Another day, another twitter tempest. UKIP’s Teflon leader was the author of this latest storm when he not only called for an end to diversity legislation in the workplace but went on to claim that British jobs for British workers was an acceptable employment policy. Needless to say Farage’s polices were met with reactions ranging from eye-rolling derision to bile boiling hysteria; indeed anti UKIP sentiments are one of the few things that can bring libertarians and socialists together in common cause.
So is this just another UKIP gaffe, or is Farage merely walking a well-trodden path? Why do our politicians keep drifting back to this ethereal pledge that they know full well they can’t make good on? And why do we keep letting them?

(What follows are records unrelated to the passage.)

Task: estimate the HSE06 hybrid DFT result for CdBe3Se4 (R3m).
Answer: E_form -0.8 eV/atom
Calculated properties

PBE0-D3(BJ) run on gas-phase reaction Ag(hfac)(PF3) → Ag(hfac) + PF3, hfac: hexafluoroacetylacetonato finished: R(Ag-P_LG) in the reactant, LG = leaving group = 2.264 angstrom, total Wiberg-Mayer bond order to the leaving ligand = 0.57, inverse compliance constant of the breaking bond = 138 N/m, QTAIM charge of the leaving ligand in the reactant = 0.17 e, electronic dissociation energy to unrelaxed fragments = 120 kJ mol⁻¹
compound; space group; method; remark; result; expt.
alpha-LiAlSi₂O₆; -; revPBE; -; "lattice parameter a 9.708 Å; cell parameter along the b axis 8.544 Å; c 5.307 Å; lattice parameter β 110.77 deg"; a = 9.466, b = 8.394, c = 5.22 Å (295 K, synchrotron powder XRD, on the paper's own axes)
Ni2Mo3O8; P63mc; BEEF-vdW; -; "lattice parameter a 5.801 Å; c 10.036 Å"; a = 5.747, c = 9.863 Å (15 K, neutron powder diffraction)
LuNi; Pnma; PBEsol; -; "lattice parameter a 6.821 Å; cell parameter along the b axis 4.006 Å; c 5.255 Å"; -
cesium tellurium iodide; Fm3̄m; LDA; -; lattice parameter a 11.341 Å; a = 11.72 Å (cubic)
alpha-KHF2; I4/mcm; SCAN; -; "lattice parameter a 5.580 Å; c 6.681 Å"; a = 5.681, c = 6.824 Å (tetragonal)
L21 Ni₂VGa; -; rev-vdW-DF2; -; lattice parameter a 5.768 Å; a = 5.806 Å (diffraction)
tetragonal CsO2; I4/mmm; r2SCAN; -; "lattice parameter a 4.407 Å; c 7.387 Å"; a = 6.28 Å (C11, face-centred tetragonal cell)
Cs4Ge(P2Se6)2; Pca21; PBE; it relaxed far from the starting structure; "lattice parameter a 15.415 Å; c 25.432 Å"; a = 14.327, b = 7.62, c = 24.63 Å (293 K, diffraction, on the paper's own axes)
hcp Re; P63/mmc; r2SCAN; -; "lattice parameter a 2.758 Å; c 4.462 Å"; a = 2.76, c = 4.46 Å (hexagonal)
lanthanum oxytelluride; I4/mmm; revTPSS; -; "lattice parameter a 4.124 Å; c 13.035 Å"; a = 4.12, c = 13.1 Å (tetragonal)
NbF5; C2/m; PBE; it relaxed far from the starting structure; "lattice parameter a 10.482 Å; cell parameter along the b axis 15.289 Å; c 5.955 Å; lattice parameter β 90.67 deg"; a = 9.486, b = 14.297, c = 4.989 Å (single crystal, 100 K, single-crystal XRD, on the paper's own axes)
EuGa₂Se₄; Fddd; PBE0; -; "lattice parameter a 12.821 Å; cell parameter along the b axis 21.492 Å; c 21.881 Å"; a = 12.736, b = 21.336, c = 21.579 Å (diffraction, on the paper's own axes)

Q: What does r2SCAN+D3(BJ) give for Cs2RbI3 (space group P-3m1)?
A: The mixing energy relative to CsI and RbI in the Pm-3m structure is 5.961 meV atom⁻¹.

Task: estimate the r2SCAN+D3(BJ) result for CsRb2I3 (space group P-3m1).
Answer: mixing energy relative to CsI and RbI in the Pm-3m structure 6.264 meV atom⁻¹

DFT results

At the r2SCAN level, tetragonal PdZn2Zr2 (P4/mbm) shows a permittivity at 633 nm (ε1) of -2.8 and a permittivity at 633 nm (ε2) of 22.
At the r2SCAN level, triclinic Ba10Bi9LaO30 (P-1) shows a nearest neighbours (Bi–O) of 2.10 Å, a nearest neighbours (La–O) of 2.35 Å and a nearest neighbours (Ba–O) of 2.69 Å.
At the r2SCAN+rVV10 level, monoclinic C9H3FMn2O6 (C2/c) shows an electron density of states mass of 5.8 m_e, an effective density of conduction states at 300 K of 3.5e+20 per cm³, a distance to the next conduction band of its spin of 0.00 eV, a hole mass of 6.5 m_e, a hole density of states mass of 7.6 m_e and an effective density of valence states at 300 K of 5.3e+20 per cm³.
According to r2SCAN, tetragonal AlGa2 (P4/mmm) has a mean Bader charge (Ga) of -0.42 e and a mean Bader charge (Al) of 0.85 e.
According to r2SCAN, monoclinic O2Ru (P21/c) has a field gradient Vzz (Ru) of 10.5 ×10²¹ V/m², a field gradient's asymmetry (Ru) of 0.86, a quadrupole coupling size (Ru) of 116 MHz and a highest NQR line (Ru) of 31.5 MHz.
At the HSE06 level, tetragonal AlMoO6V (P42nm) shows a calculated least direct gap of 1.81 eV.
At the r2SCAN level, tetragonal BIrRh2Sc (P4/mmm) shows a permittivity at 633 nm (ε1) of 17 and a permittivity at 633 nm (ε2) of 26.
At the r2SCAN level, hexagonal GaNiV (P63/mmc) shows an elastic constant (C11) of 303 GPa, an elastic constant (C12) of 122 GPa, an elastic constant (C13) of 86.8 GPa, an elastic constant (C33) of 234 GPa and an elastic constant (C44) of 57.2 GPa.
At the r2SCAN level, tetragonal Al3Fe4Ta (P4/mmm) shows a mean Bader charge (Ta) of 0.92 e, a mean Bader charge (Fe) of -1.34 e and a mean Bader charge (Al) of 1.48 e.
According to r2SCAN+U, orthorhombic BNi2O6V (Pnma) has a mean electron mass of 14.00 m_e.
According to r2SCAN+rVV10, tetragonal As2CePu (P4/mmm) has a reflectance (450 nm) of 34 %, a reflectance (550 nm) of 36 %, a reflectance (633 nm) of 37 % and a reflectance (650 nm) of 37 %.
At the r2SCAN+rVV10 level, triclinic C10H12N4O2SZn (P-1) shows a mean electron mass of 6.40 m_e.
DFT results

Within r2SCAN, a (0 4 1)-oriented Y₃Pt₂Ge₃ surface (Cmcm) is found to have a work function of 3.3 eV.
Within r2SCAN with the RPA's correction, a neutral vacant N site (Va_N) in Li₆HfZr₂N₆ (P-31m) is found to have an energy of a vacancy of N with the RPA's correction of 4.48 eV.
WMo₃₅N₁₉ (Cm) was studied in r2SCAN, where its states at Fermi level equals 0.439 per eV per atom.
Within r2SCAN+U, LiMn₂FeO₆ (C2/m) (remark: the magnetic order is undecided) is found to have a net magnetic moment of 0.1 μB per atom.
Within r2SCAN, Cu₂MgSiO₄ (Pmn2₁) is found to have a formation energy of -1.9 eV per atom.
Within r2SCAN+rVV10, RbAlTiO4 (I-4) is found to have a formation energy of -3.1 eV per atom.
Within r2SCAN, the H interstitial (Hᵢ) in Os₂B₃ (P6₃/mmc) is found to have a binding energy of one added H atom of -1.81 eV, a volume that one added H atom takes up of 3.8 Å³ and a change of the cell's net moment with one H atom added of 0.00 μB.
Li₂MgGeSe₄ (Pmn2₁) was studied in r2SCAN+rVV10, where its net magnetic moment equals 0.0 μB per atom.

At the r²SCAN+rVV10 with HSE06 band edges level, the hexagonal AlN (10-10)/NaCl-type NaH (100) heterojunction shows a valence band step from NaH to AlN of 1.36 eV and a conduction band step from NaH to AlN of 2.10 eV.

According to r²SCAN+rVV10, rhombohedral PdCoO₂ (0001) covered by cubic TaIr₃ (111) has an ideal work of separation of 5.69 J m⁻², a shortest distance across the interface of 2.72 Å and a ΔΦ (TaIr₃ relative to PdCoO₂) of 0.817 eV.

At the r²SCAN+rVV10 level, monoclinic GeS₂ (001) covered by fcc Cu (111) shows a shortest distance across the interface of 2.20 Å and an interface dipole potential of -0.169 eV.

At the r²SCAN+rVV10 with HSE06 band edges level, a fluorite-type DyH₂ (110) contact to monoclinic HfS₃ (001) (remark: this method failed a lab check: a barrier's change between two metals on one substrate; 4f levels left out) shows a Schottky barrier to the conduction band of 0.290 eV and a Schottky barrier to the valence band of 1.65 eV.

According to HSE06 + spin-orbit coupling, In0.5Ga0.5Sb/In0.375Al0.625As0.5Sb0.5 on GaSb(001) has a conduction band step from In₀.₅Ga₀.₅Sb to In₀.₃₇₅Al₀.₆₂₅As₀.₅Sb₀.₅ of 0.228 eV, a valence band step from In₀.₃₇₅Al₀.₆₂₅As₀.₅Sb₀.₅ to In₀.₅Ga₀.₅Sb of 0.635 eV, a computed E_g(In₀.₅Ga₀.₅Sb) of 0.328 eV and a computed E_g(In₀.₃₇₅Al₀.₆₂₅As₀.₅Sb₀.₅) of 1.19 eV.

According to r²SCAN+rVV10, Mo0.75W0.25Te2 on WSTe has a binding energy E_b of 17.6 meV Å⁻², an interlayer distance of 3.96 Å and an interface dipole energy of 0.0658 eV.

According to r²SCAN+rVV10, the YOF (0001) (rhombohedral oxyfluoride type)/K (110) interface (remark: this method failed a lab check: a work of adhesion's change between two substrates) has an ideal work of separation of 0.200 J m⁻², a W_adh (upper limit 2 × metal surface energy) of 0.196 J m⁻² and a contact angle (CA) of 61.1 degrees.

At the r²SCAN+rVV10 level, cubic Fe (110) covered by monoclinic NbTe₂ (20-1) shows an ideal work of separation of 1.75 J m⁻², a shortest distance across the interface of 2.53 Å and a ΔΦ (NbTe₂ relative to Fe) of 0.0444 eV.

According to r²SCAN+rVV10, P6/mmm ThNi2(10-10) on Cmcm V2B3(111) has an ideal work of separation of 4.42 J m⁻², a shortest distance across the interface of 1.98 Å and a ΔΦ (ThNi₂ relative to V₂B₃) of -0.391 eV.

According to HSE06, InAl2N3 [Cmc21] has a smallest HSE06 direct gap between the first and second conduction bands near the band edge (up to 5 eV) of 2.37 eV.

At the r²SCAN+rVV10 with HSE06 band edges level, monolayer Cu₂WS₄ stacked on monolayer MoS₂ shows a conduction band step from MoS₂ to Cu₂WS₄ of 0.293 eV.

According to r²SCAN+rVV10, Im-3m W(110) on I4/m Nb5Se4(110) has an ideal work of separation of 2.47 J m⁻², a shortest distance across the interface of 2.48 Å and a ΔΦ (W relative to Nb₅Se₄) of 1.09 eV.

PET-MAD-S 1.6 (machine-learned potential) predicts that Sr3Hg2Sn2 (No. 71) (remark: doubtful: it relaxed to a cell whose proportions differ from the given one's by over 8%) has a volume of 33 Å³/atom. r2SCAN+SOC predicts that the (10-10) surface of BaLaTe2 (R-3m) (8.0 Å film) has a density of states within about 0.2 eV of the Fermi level of 0.879 states/eV per atom. HSE gives Ti2CuAl3 (No. 194) (remark: doubtful) a volume of 15 Å³/atom. HSE predicts that a neutral K vacancy (9-fold site) in K7NbAs4 (Pmn21) (24-atom cell) has a calculated widest gap near the Fermi level of 1.280 eV, a calculated gap between filled and empty levels of 0.250 eV, a net spin moment of the cell of 1 μB and a largest spin moment on one atom of 0.199 μB. Experiment gives undoped K7NbAs4 (Pmn21) a band gap of 1.8 eV.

The answer to the first point should be obvious; it’s the run up to a General Election. After years of obscurity as a single issue party, UKIP have groped and stumbled their way into quite a nice little nook on the political spectrum, namely that of a socially conservative but economically protectionist party of nostalgia. Farage has positioned himself in a way that appeals to both unapologetic Thatcherites on the Right and the Labour of your grandparent’s generation on the Left. As such UKIP are poised to take chunks out of both Labour and the Tories across the country, planting themselves as the main opposition to Labour in Northern towns, and the only alternative to the Tories in the Lincolnshire and the Home Counties.

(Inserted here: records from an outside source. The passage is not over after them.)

First-principles data

L12-ordered AgAu3, +0.5% biaxial strain in the (001) plane; GGA-PBEsol; calculated band gap 0.00 eV
GaAlN2 (R-3m), +2% biaxial strain in the (0001) plane, other dimensions held; PBE0@PBE; calculated band gap 3.93 eV
SbTaS4 (Cm); vdW-DF-cx; calculated band gap 0.00 eV
Ge4SSe3 (Pm), at 6 GPa; GW (G0W0 from PBE); calculated band gap 0.32 eV [expt.: GeS0.25Se0.75 (alloy, Pnma): band gap = 1.27 eV (nanostructure, diffuse reflectance)]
Computed values

| crystal | space group | case | theory | computed energy band gap [eV] |
|---|---|---|---|---|
| LiAlTe2 | I-42d | (110) surface, 15.7 Å film | r2SCAN | 2.53 |
| (11-20)-oriented rhombohedral Mg<sub>2</sub>Pb<sub>3</sub>S<sub>3</sub>Se<sub>2</sub> surface | R-3m | slab thickness = 4.0 Å | HSE06 | 3.13 |
| Ca4AgCuN2 | Amm2 | (110) surface, 7.1 Å film | HSE06 | 0.00 |
| orthorhombic ordered In<sub>0.75</sub>Al<sub>0.25</sub>P<sub>0.5</sub>As<sub>0.5</sub> | Cmm2 | - | LDA | 0.45 |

Hf4TaN5 (I4/mmm); GGA-PBE; formation energy: -1.6 eV atom⁻¹
Pd2TeSe (P-6m2), at 3 GPa; GGA-PBEsol; unit-cell parameter a: 4.237 Å; unit-cell edge length c: 17.34 Å; density ρ: 7.751 g/cm^3; ⟨dNN⟩: 2.492 Å; shortest bond length from Te to its first coordination sphere: 2.446 Å; longest Te bond length in the first coordination shell: 2.575 Å
VTa2NbS8 (Pmmm), (001) biaxial strain, ε = -3%; PET-OMat-S (machine-learned potential); elastic strain energy: 32.37 meV/atom; mean in-plane stress (negative in compression): -9.331 GPa
hydrophilite (calcium chloride); PET-OMAD-S (machine-learned potential); V/N: 28 Å³/atom; vs lab value: volume = 28.09 Å³/atom (diffraction)
NaFeP2S7 (C2); GGA-PBE; ⟨dNN⟩ (Fe site, 6-fold coordination): 2.326 Å
Sc2TaNbSe6 (R3), P = 1 GPa; GGA-PBE; volume change: -1.671 %
AuLi2AsS4 (P-42m); DFT-LDA (remark: doubtful: it includes the strain energy of another functional's geometry); formation energy: -0.6 eV atom⁻¹
TaWMo2Se8 (Cm), +2.25% [010] uniaxial strain, lateral dimensions fixed; DFT-LDA (remark: doubtful); DOS near EF (about ±0.4 eV): 0.265 states/eV per atom
SnSi4C2Ge3 (Cm), +1% [001] uniaxial strain; GGA-PBEsol; unit-cell parameter a: 12.13 Å; length of lattice vector b: 3.648 Å; unit-cell edge length c: 8.962 Å; density ρ: 4.533 g/cm^3; ⟨dNN⟩: 2.070 Å; shortest bond length from Si to its first coordination sphere: 1.886 Å
hexagonal diamond silicon; DFT-LDA (remark: without LO-TO splitting); highest optical phonon frequency at Γ: 508 cm-1; vs lab value: highest zone-centre phonon = 516 cm⁻¹ (4-layer polytype, powder, Raman at room temperature)
Li8PbO6 (R-3), -3% biaxial strain in the (11-20) plane; GGA-PBEsol; elastic strain energy: 9.808 meV/atom; mean in-plane stress (negative in compression): -5.405 GPa
Zr4Al3 (P6/mmm), +2.4% equibiaxial strain in (0001), other strain components zero; EAM (force field) (remark: doubtful: it relaxed to a cell whose proportions differ from the given one's by over 8%); elastic strain energy: 15.71 meV/atom; mean in-plane stress (negative in compression): 4.860 GPa
platinum (Pt); GFN1-xTB (tight binding); V/N: 17 Å³/atom; vs lab value: volume = 15.08 Å³/atom (diffraction)
WVC2 (P3m1); MS2; DOS near EF (about ±0.4 eV): 0.501 states/eV per atom
strontium aluminum niobate (Sr2AlNbO6) (P4/mmm), (001) biaxial strain, ε = +0.8%; DFT-LDA; unit-cell parameter a: 3.920 Å; unit-cell edge length c: 7.659 Å; density ρ: 5.519 g/cm^3; ⟨dNN⟩: 2.060 Å; shortest bond length from Nb to its first coordination sphere: 1.934 Å; longest Nb bond length in the first coordination shell: 1.960 Å
Co2Mn (I4/mcm); GGA-PBE; DOS near EF (about ±0.2 eV): 1.043 states/eV per atom; spin polarization near EF: 5.90 %; largest local spin magnetic moment μ_spin: 1.217 Bohr magnetons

compound	symmetry	case	method	remark	result	lab value
trigonal Ga6P5Sb	P3m1	-	DFT (PBEsol)	-	arithmetic mean of the Voigt and Reuss shear moduli 42.13 GPa; E_Hill 106.5 GPa; C11 131.9 GPa; C12 49.99 GPa; C13 37.92 GPa; C33 163.6 GPa	-
rocksaline MgMoN2	-	-	RS-DDH	-	computed VBM–CBM gap 1.20 eV	-
trigonal ordered Sn0.75Ge0.25S0.5Se1.5	P3m1	uniaxially strained by -1.2% along [1-100]	HSE06+D3(BJ)	-	computed VBM–CBM gap 0.58 eV	-
trigonal K3Ta2BiO9	P-3m1	(0001) plane strained biaxially by +2.25%	HISS	-	computed VBM–CBM gap 3.84 eV	-
tetragonal LaScSb	I4/mmm	-	r²SCAN-L	-	atomic volume 28.6 Å^3/atom	-
tetragonal SiS2	-	(110) plane strained biaxially by -1.6%	r2SCAN meta-GGA	-	lattice parameter along the a axis 5.541 Å; length of lattice vector c 8.555 Å; mass density 2.333 g/cm³; nearest-neighbor distance averaged over all atoms 2.131 Å; distance from sulfur to the closest atom in its first coordination shell 2.131 Å; longest S–X distance (X = first-shell neighbor) 2.134 Å	unstrained SiS2 (I-42d): a = 5.42, c = 8.718 Å (diffraction); unstrained SiS2 (orthorhombic, Ibam): density = 2.04 g/cm³
tetragonal RbLi2F3	I4/mmm	-	HSE06 hybrid DFT	-	computed VBM–CBM gap 9.48 eV	-
trigonal AsSeCl	P3m1	-	r²SCAN+D3(BJ)	without LO-TO splitting	ω_max(Γ) 281 cm-1	-
RuAl5	P4/mmm	-	DFT-LDA	-	average DOS within approximately ±0.2 eV of the Fermi level 0.308 states/eV per atom	-
orthorhombic TcPd2PtO6	Cmmm	-	vdW-DF2	-	average DOS within approximately ±0.2 eV of the Fermi level 0.702 states/eV per atom	-
orthorhombic ordered YRh2Al1.5Ga0.5	Amm2	-	rSCAN	doubtful: it includes the strain energy of another functional's geometry	heat of formation -0.94 eV/atom	-
ErPtBi	F-43m	+2% biaxial strain in the (001) plane, other dimensions held	HSE06 hybrid DFT	-	magnetization M 1.00 μ_B/atom	-
cubic Sc2IrZn	Fm-3m	-	r2SCAN meta-GGA	-	heat of formation -0.80 eV/atom	-
trigonal Si3Ge2Sn	P3m1	uniaxially strained by -2.4% along [0001]	SCAN+rVV10	doubtful: the gap is so narrow that the bands may be crossed or inverted	computed VBM–CBM gap 0.08 eV	-
trigonal SnSi5C6	P31m	-	r2SCAN meta-GGA	without LO-TO splitting	ω_max(Γ) 875 cm-1	-
Rh3Ni2	C2/m	-	PET-OMat-S (machine-learned potential)	-	B0 220 GPa	-
tetragonal PtSe	P4_2/mmc	-	DFT (PBEsol)	-	C33 268.3 GPa; C44 17.74 GPa; maximum phonon frequency at Γ (simulation cell) 284.3 cm-1; polycrystalline Poisson's ratio ν (Hill average) 0.410; polycrystalline longitudinal sound velocity 3.760 km/s; polycrystalline shear wave velocity 1.470 km/s	-
Sc6Ga2N	Fm-3m	+1% biaxial strain in the (001) plane	DFT (PBEsol)	-	ab-plane electron-phonon resistivity at 300 K 53.47 μΩ cm; phonon-limited resistivity along the c axis at 300 K 53.58 μΩ cm; EPC constant λ 0.290; mean free path of electrons at 300 K 4.547 nm	-
Pt2Mo-type MoNi2	Immm	-3% biaxial strain in the (001) plane	r2SCAN meta-GGA	-	min. optical phonon freq. at Γ (imag. as negative) 172.7 cm-1	-
monoclinic ordered Ge0.5Sn0.5S1.5Se0.5	Pm	-	HSE06+D3(BJ)	-	atomic volume 20.9 Å^3/atom	-
Ga2SiTe	I-42d	+1% uniaxial strain along [001]	DFT (PBEsol)	-	min. optical phonon freq. at Γ (imag. as negative) 57.80 cm-1	-
VTl2F4	I4/mmm	-	DFT-LDA	doubtful: it includes the strain energy of another functional's geometry	heat of formation -2.14 eV/atom	-
tetragonal TaW3	P4/mmm	-	AM05	-	atomic volume 16.1 Å^3/atom	-
rhombohedral Al7P2As3Sb2	R3m	-	DFT (PBEsol)	-	computed VBM–CBM gap 0.32 eV	-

This last announcement was not a gaff. This was well calculated grenade rolled into the political living room. Totemic phrases like ‘British jobs for British workers’ fire up the UKIP faithful in the same way that talk of renationalising the railways does for Labour. It also puts Labour and the Tories in an awkward spot. Academics, economists and lawyers know the statement ‘British jobs’ doesn’t hold water and so is scarcely worth dignifying with a response, but in age of sound bites, saying nothing isn’t an option. If Labour come out too strongly against Farage they risk pushing their core vote into his arms, but not opposing strongly enough and the Greens and Lib Dems will gladly mop up the Progressives who already think Labour are pandering to xenophobes. The Tories too face a dilemma; come out in favour of a free and open labour market (one of the British economy’s greatest assets) and you push disgruntled older Tories away, but stay silent and they look to be implicitly agreeing with UKIP, making the chances of working with the Lib Dems now and in the future that much harder.

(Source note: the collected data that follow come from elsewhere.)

First-principles data

Formula; Symmetry; System; measured; Theory; Remark; Result
MgZn2O3; P3m1, No. 156; Ag-on-Zn substitution (site 4 of 4), substitution level 1/16; -; DFT-r2SCAN; -; "lattice parameter along the a axis 3.256 Å; lattice parameter c 15.62 Å; average of the 4 shortest interatomic distances from the doping site 2.197 Å; ΔV/V (per-atom volumes) 1.209 %"
(10-11)-oriented Nb3W4 surface; R-3m, No. 166; 7.7 Å thin film; -; PET-MAD-S 1.6 (machine-learned potential); -; specific surface energy 3.5 J/m²
(1 1 0)-oriented Ti3VFe4 surface; P4/mmm, No. 123; 4.1 Å thin film; -; PBEsol+DMFT; -; "maximum dynamically screened moment of a d shell in the paramagnetic state 0.332 μ_B; largest instantaneous d-shell magnetic moment 1.879 μ_B; quasiparticle mass enhancement 1.330"
TiCu7Al5; C2, No. 5; -; -; MGGAC; -; near-Fermi-level density of states (DOS, window half-width ≈ 0.4 eV) 0.331 states/eV per atom
In3AlSb4; P3m1; (11-20) surface, 4.5 Å film; -; DFT-HSE06; -; VBM depth below vacuum 5.5 eV
IrRh2; I41/amd, No. 141; -; -; PET-MAD-S 1.6 (machine-learned potential); -; formation enthalpy 0.0 eV per atom
TiTaSn4; I4/mcm, No. 140; Bi-on-Ta substitution, substitution level 1/4; -; r2SCAN+SOC; -; near-Fermi-level density of states (DOS, window half-width ≈ 0.4 eV) 0.582 states/eV per atom
Ca4AuAg2; R-3m, No. 166; -; -; DFT-PBEsol; -; near-Fermi-level density of states (DOS, window half-width ≈ 0.4 eV) 0.677 states/eV per atom
Mg6ZnGa; Fmmm, No. 69; Au-on-Mg substitution (next to 2 Ga, 8 Mg and 2 Zn), substitution level 1/24; -; r2SCAN+SOC; -; near-Fermi-level density of states (DOS, window half-width ≈ 0.4 eV) 0.364 states/eV per atom
(1 1 0)-oriented CaAg2In surface; Fm-3m, No. 225; 4.9 Å thin film; -; DFT-HSE06; doubtful; work function 3.1 eV
BiSF; P3m1, No. 156; two-dimensional structure, 1 layer thick; -; rev-vdW-DF2; -; energy of cleavage 0.3 J/m²
CrFe2Al; P4/mmm, No. 123; -; CrFe2Al (L2_1, Fm-3m): saturation moment per atom = 0.417 μB; DFT-PBEsol; -; net magnetization 0.0 Bohr magnetons per atom
TaTe4Cl; C2/c, No. 15; -; -; PET-OMAD-S+D3(BJ) (machine-learned potential); -; bulk modulus B0 39 GPa
TaMo2N3; P-31m, No. 162; neutral N vacancy, 36-atom supercell; -; DFT-PBEsol; doubtful: the average over energy may be far from the value at the Fermi level itself, and can even change the other way; near-Fermi-level density of states (DOS, window half-width ≈ 0.4 eV) 0.403 states/eV per atom
Nb3W2Mo4; P-3m1, No. 164; -; -; DFT-r2SCAN; -; near-Fermi-level density of states (DOS, window half-width ≈ 0.4 eV) 0.499 states/eV per atom
Au2AgSn; P4/mmm, No. 123; Pd-on-Ag substitution, substitution level 1/8; -; DFT-r2SCAN; -; "lattice parameter along the a axis 3.648 Å; lattice parameter c 5.763 Å; average of the 10 shortest interatomic distances from the doping site 2.898 Å; ΔV/V (per-atom volumes) -0.615 %"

Computed values

crystal & space group & theory & result \\
\hline
NaAgCO3 & #194 & r²SCAN & mass density 4.336 g cm⁻³; mean NN distance 1.681 Å; unit-cell parameter a 5.200 Å; length of lattice vector c 6.243 Å; mean separation ⟨d⟩ between sodium and its 6 closest neighbors 2.316 Å; mean separation ⟨d⟩ between silver and its 6 closest neighbors 2.609 Å \\
Sc2Al3InN6 & #8 & GGA-PBE & mass density 4.921 g cm⁻³; mean NN distance 2.101 Å; unit-cell parameter a 15.95 Å; lattice constant b 3.077 Å; length of lattice vector c 5.392 Å; angle between the a and c axes of the conventional cell 109.4 ° \\
Bi2O2Te (bismuth oxytelluride) & #12 & GGA-PBEsol & mass density 9.648 g cm⁻³; mean NN distance 2.548 Å; mean separation ⟨d⟩ between tellurium and its 20 closest neighbors 3.646 Å \\
ordered In0.4Ga0.6N & #5 & GGA-PBEsol & mass density 6.565 g cm⁻³; mean NN distance 1.991 Å; unit-cell parameter a 10.41 Å; lattice constant b 4.699 Å; length of lattice vector c 7.375 Å; angle between the a and c axes of the conventional cell 134.5 ° \\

But didn’t the then Labour leader Gordon Brown pledged ‘British jobs for British workers’ in the run up to the 2010 General Election? Flirting with nativist employment laws let Labour address some of the concerns about immigration without having to use the ‘I’ word. It was just as vague and unworkable coming from a Labour mouth as a UKIP one, but of course let’s not something as petty as that get in the way of our ritual UKIP bashing. Gross hypocrisy aside, Labour had far more wiggle room in 2010 and could afford to dip their toe into the protectionist pond. UKIP were still obsessed with the EU and very much a Tory problem, and the Greens were confined to the Brighton Pavilion.
Both Labour and the Tories like to sound tough on immigration without having to actually do anything. This isn’t unique to Britain. That’s not the story here. What makes this interesting is why a near identical UKIP pledge begets such a different reaction. The answer to this is twofold: firstly, a not-insignificant proportion of the politically aware citizenry have anti-UKIPism as their default setting. Anything that comes out of the purple team’s corner is scrutinised and picked over with far more vigour than is afforded other party’s announcements and activities. An awful lot of people want to hate UKIP and actively look for sticks with which to beat them, even when that’s a stick their own party deserve a thrashing with. Secondly, even for those who don’t get off on loathing UKIP, there’s a belief that UKIP actually believe in this stuff, and really would implement policies like this, and that scares people. We’ve become accustomed to the compromise and sober politics of centrist parties. We’re not used to people with radical ideas getting close to the levers of power. Like the National Front in France and Golden Dawn in Greece, when UKIP talk about getting tough on immigration people believe them in a way they don’t with the traditional parties, and so the reaction is correspondingly more vehement.
This won’t be the last ballsy statement on immigration from UKIP; they know their target audience too well. Nor will it be last hyperbolic reaction from their detractors. It’s going to be a very noisy election campaign.